By Juliette

I am heading to Zambia in September and I just can’t wait! Ross and I are heading off to visit our friends Sarah and Spencer who have recently moved to the capital, Lusaka. In preparation for this, Sarah, Ross and I cooked up a Zambian feast which I am delighted to share with you.

We used recipes from femonomics which were very helpful and also somewhat ambiguous as to quantities and timings, so I hope what we came up with resembles Zambian food. We’ll find out in September! Here are the dishes we made (with varying degrees of success)


Fried Rape

This was probably the most straightforward recipe, although we didn’t enjoy calling it rape (despite that being the name of the vegetable). We used spring greens instead of actual rape which worked well. I wasn’t sure about sticking in half a raw onion and tomato midway through cooking but in fact they had a lovely taste and texture. I also got into the spirit of freeform cooking and added a dash of lemon juice for zing. Is that fusion cookery?
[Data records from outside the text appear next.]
amorphous Ge45Ta38Y14Si3 oxide by ML-r²SCAN with HSE06's shift (remark: a learned potential made the glass; this method failed a lab check) => predicted Tauc band gap 5.03 eV
C9H3N3 in P21 by ML-DFT-r2SCAN => electronic part of the relative permittivity (ε$_{el}$) 3.24
Li4WS5 in C2/c, (110) surface, from the bulk band edges by ML-DFT-r2SCAN => ionization potential (IP) 5.71 eV
glassy gallium titanium oxynitride (Ti/(Ga+Ti) = 0.49, N/(N+O) = 0.27) by ML-DFT-r2SCAN (remark: a learned potential made the glass) => predicted electronic gap counting tail states 2.34 eV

| Crystal | Functional | Shortest nearest-neighbor distance across the interface [Å] |
|---|---|---|
| Pm-3n V3Si(100)/Pa-3 CoS2(100) interface | ML-r²SCAN+rVV10 | 2.22 |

Estimates, from a fitted model

For each compound: ML-estimated bulk modulus [GPa]; ML-estimated formation energy [eV/atom]
CuLa4Se8 = 61 -1.88
PdTe<sub>0.3</sub>S<sub>0.7</sub> = 107 -0.37
LiSc<sub>0.99</sub>Cr<sub>0.01</sub>SiO<sub>4</sub> = 129 -3.33
NiRb<sub>2</sub>H<sub>6</sub>S<sub>4</sub>N<sub>4</sub>O<sub>3</sub> = 16.3 -0.53
ZrPt4 (space group P4/mcc) = 238 -0.80
CeCrSi₃ = 104 -0.57
Ce2RhGa8 = 87 -0.60
MnSbCl (space group No. 189) = 34.2 -0.78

# Learned estimates of DFT results for materials that may not exist (not simulated directly)

ML-HSE06 run on hexagonal ThCl2 in P63/mmc finished: predicted band-gap energy = 0.65 eV
ML-HSE06 run on Lu3Sc5O12 in Ia-3d, Si on Sc's site (remark: further charges may be stable) finished: (1+/0) donor level above the valence band = 5.17 eV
CuAlSe2 (I-42d), F on Se's site, in the growth that favours it most by ML-r2SCAN with HSE06 band edges (remark: further charges may be stable) → formation energy at the VBM for charge state +1 1.16 eV
Sc₃GaO₆ (R3̄), Fe incorporated on the Sc sublattice, under the most favorable growth conditions for the defect by ML-r2SCAN with HSE06 band edges (remark: further charges may be stable) → formation energy at the VBM for charge state +1 -0.64 eV
B1 aluminum nitride, O incorporated on the N sublattice, under the most favorable growth conditions for the defect by ML-r2SCAN with HSE06 band edges (remark: further charges may be stable) → formation energy at the VBM for charge state +1 -2.32 eV
Li2CaGeO4 (I-42m), Th on Ca's site, in the growth that favours it most by ML-r2SCAN with HSE06 band edges (remark: further charges may be stable) → formation energy at the VBM for charge state +1 -1.40 eV
BaNdGaO₄ (P2₁2₁2₁), Si incorporated on the Ga sublattice, under the most favorable growth conditions for the defect by ML-r2SCAN with HSE06 band edges (remark: further charges may be stable) → formation energy at the VBM for charge state +1 -2.99 eV
SrLaGa₃O₇ (Cmm2), Eu incorporated on the La sublattice, under the most favorable growth conditions for the defect by ML-r2SCAN with HSE06 band edges (remark: further charges may be stable) → formation energy at the VBM for charge state +1 -0.74 eV
Hf₃Ni₃Bi₄ (I4̄3d), native Hf interstitial, under the most favorable growth conditions for the defect by ML-r2SCAN+rVV10 with HSE06 band edges (remark: further charges may be stable) → formation energy at the VBM for charge state +1 4.31 eV
Li₂CdSnSe₃S (Cm), Ni incorporated on the Sn sublattice, under the most favorable growth conditions for the defect by ML-r2SCAN with HSE06 band edges (remark: further charges may be stable) → formation energy at the VBM for charge state +1 1.54 eV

- niobium nitride (100)/ML tin monoxide: ML-r²SCAN+rVV10 with HSE06 band edges (remark: this method failed a lab check) Schottky barrier to the conduction band 1.4 eV
- zirconium nitride (100)/ML gallium(II) sulfide: ML-r²SCAN+rVV10 with HSE06 band edges (remark: this method failed a lab check) Schottky barrier to the conduction band 0.4 eV
- monolayer ZrSe3 on Sn(101): ML-r²SCAN+rVV10 with HSE06 band edges (remark: this method failed a lab check) Schottky barrier to the conduction band 0.4 eV
- monolayer α-In2Se3 (tetrahedral In down) on W(110): ML-r²SCAN+rVV10 with HSE06 band edges (remark: this method failed a lab check) Schottky barrier to the conduction band 0.5 eV
- aluminum(100)/ML MoSi₂N₄: ML-r²SCAN+rVV10 with HSE06 band edges (remark: this method failed a lab check) Schottky barrier to the conduction band 0.6 eV
- palladium ditelluride/ML α-In₂Se₃ (octahedral indium down): ML-r²SCAN+rVV10 with HSE06 band edges (remark: this method failed a lab check) Schottky barrier to the conduction band -0.3 eV
- iridium oxide (110)/ML tin monosulfide: ML-r²SCAN+rVV10 with HSE06 band edges (remark: this method failed a lab check) Schottky barrier to the conduction band 1.1 eV
- monolayer GaS on graphite: ML-r²SCAN+rVV10 with HSE06 band edges (remark: this method failed a lab check) Schottky barrier to the conduction band 1.0 eV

Machine-learning estimates for possibly hypothetical materials (not simulated directly).

Calculations on AlSiNi₈Rh (Pmmn) with ML-r2SCAN meta-GGA yield a predicted bandgap energy of 0.0 eV.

1. ZnRh4Se3 (P63/mmc): ML-r2SCAN, quasi-harmonic to first order mean linear thermal expansion coefficient at 300 K from r2SCAN 12.4 ×10⁻⁶ K⁻¹
2. Sb2S3 (Pbcn): ML-HSE06 clamped-ion dielectric permittivity ε(∞) 9.5
3. Pd4S (100) on top of InGaSb2 (001) [zincblende (100)]: ML-r2SCAN+rVV10 with HSE06 band edges (remark: this method failed a lab check) n-SBH 0.11 eV
4. BiCrB2O6 (R-3), neutral oxygen vacancy defect (Vac(O)), oxygen chemical potential at its upper limit: ML-r2SCAN formation energy E_f 5.70 eV
5. InAl3N4 (P-43m), interstitial S, in the growth that favours it most: ML-r2SCAN with HSE06 band edges (remark: further charges may be stable) ΔHf (EF = E_VBM + Eg/2) 5.94 eV
6. CH2ZnO3 (R-3): ML-r2SCAN+U+rVV10 and HSE06 clamped-ion dielectric permittivity ε(∞) 2.41
7. InAs/In0.875Ga0.125P on InP(001): ML-HSE06 with spin–orbit coupling (remark: this method failed a lab check) band offset CBM(In0.875Ga0.125P) − CBM(InAs) 0.50 eV
8. P63/mmc C(0001) on Pm-3m HoRh(110): ML-r2SCAN+rVV10 (remark: this method failed a lab check) interface separation energy 0.89 J/m^2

Compound & Functional & Remark & Dielectric constant κ (static) \\
\hline
amorphous La36As26Te8Se30 & ML-DFT-r2SCAN & a learned potential made the glass & 24.1 \\
Hf$_{0.94}$B$_{0.06}$O$_x$ glass & ML-DFT-r2SCAN & a learned potential made the glass & 18.4 \\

# ML estimates (not calculations)

Ca₃Ni(OH)₆I₂ (R-3m) by ML-r²SCAN+U => largest spin moment within a sphere 1.74 μB
CoRhZnAl intermetallic (F-43m) by ML-DFT (r2SCAN) => largest spin moment within a sphere 1.12 μB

Estimates, from a fitted model

# ML-estimated Debye temperature Θ_D [K]; ML-estimated Young's modulus [GPa]; ML-estimated thermal conductivity [W/(m K)]; ML-estimated hardness [GPa]
Al13Ba: 416, 93, 41.5, 3.3
Mn3Si5Tb2: 476, 201, 4.04, 9
Ge12Ti19: 469, 215, 10.2, 10
Au0.99Fe0.01: 159, 73, 213, 1.0
Fd-3m Cu2.1Mn0.9Si4: 486, 180, 13.5, 9
Ni0.93Ge0.07: 442, 214, 54, 2.4
BaSb2Pt2: 182, 71, 14.2, 3.3
Hf0.85Zr0.15B2: 733, 538, 103, 20
Fm-3m Cu0.7Sb0.3: 277, 103, 54, 3.1
K2MnMo3O11: 277, 41.1, 1.84, 3.0
Gd0.6Dy1.4Si2.95Ni0.87: 393, 161, 12.2, 6.1
Au2SiTl: 130, 51, 21.2, 1.9
Li1.88Mg0.12Ti2CoIrSi2: 483, 227, 6.8, 9
Co0.093Ni0.837Si2.93Tm2: 394, 166, 11.6, 7.0
NbP2Rb2S13Y3: 247, 43.3, 0.84, 2.5
LaGePd: 235, 85, 5.3, 4.1
Pd4RhY: 307, 174, 35.0, 3.9
CdCr: 272, 98, 15.5, 1.7
As2Cr3O2Pb2: 226, 98, 2.44, 4.0
As2MgNi2: 299, 96, 24.1, 3.4
Co2CsSe3: 161, 28.7, 1.68, 1.6
Co6GaMo6: 419, 268, 11.1, 11
Mn1.6125Os0.5375Ir5B2: 299, 292, 9.6, 7.4
C6Y: 546, 249, 41.7, 19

Neural-network predictions for known or invented materials.

| formula | functional | remark | result |
|---|---|---|---|
| BaTiO3/K0.5Ag0.5TaO3 on SrTiO3(001) | an ML model of a dielectric-dependent hybrid with spin–orbit coupling | this method failed a lab check | valence band offset ΔE<sub>v</sub> (positive if lower in K<sub>0.5</sub>Ag<sub>0.5</sub>TaO<sub>3</sub>) 0.10 eV |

Sweet potatoes with groundnuts

This went down a storm with Ross and Sarah, but I found it too claggy and could only eat a mouthful. We used peanut butter instead of groundnuts, and we used a cheap supermarket peanut butter with a plentiful sugar content which meant it was incredibly sweet, like a pudding. I would make it again, but I would have a classier PB and use less of it.


N’shima is a staple food made of maize which is eaten with many meals in Zambia. I do not think we properly worked out the timings on this one so although it was delicious in a lovely bland stodgy way, it had the consistency of a thick cake batter and stuck to your fingers as cake batter would. It was fun to slurp off though and I am so excited to eat n’shima daily on our Zambian trip.

Beans with tomato, onion and green pepper

We were all dubious about using a usually-awful green pepper in this dish, but decided to stay loyal and true to the recipe and I’m glad we did! After agonising over the bean aisle in the supermarket for far too long I went for aduki beans and they were very satisfying. It gave me a real appreciation for the bitter, strange taste of a green pepper which worked well with the sweet tomato and onion, and the smooth beans. I enjoyed this dish so much that I want to experiment with other bean-vegetable-pot combinations. Thanks, Zambia!

Tomato Gravy

Without a doubt the star of the show. I was licking the saucepan clean, but then perhaps it’s because I’m too basic and was most excited by a familiar tomato-onion combo? I even added garlic because I couldn’t resist making what is essentially pasta sauce. However, we did embrace the method of grating the tomatoes and it was time consuming but tasty. I added some curry powder, turmeric and saffron and tried to encourage myself to be brave and confident with the seasonings. This was impressive for me as I usually have squash so weak it looks like water.


Overall I enjoyed our feast a lot, and I especially enjoyed a wrap the next day filled with greens, beans and tomato gravy (with a healthy dose of sriracha). It has made me more adventurous with my cooking and even more excited for our Zambian adventures ahead.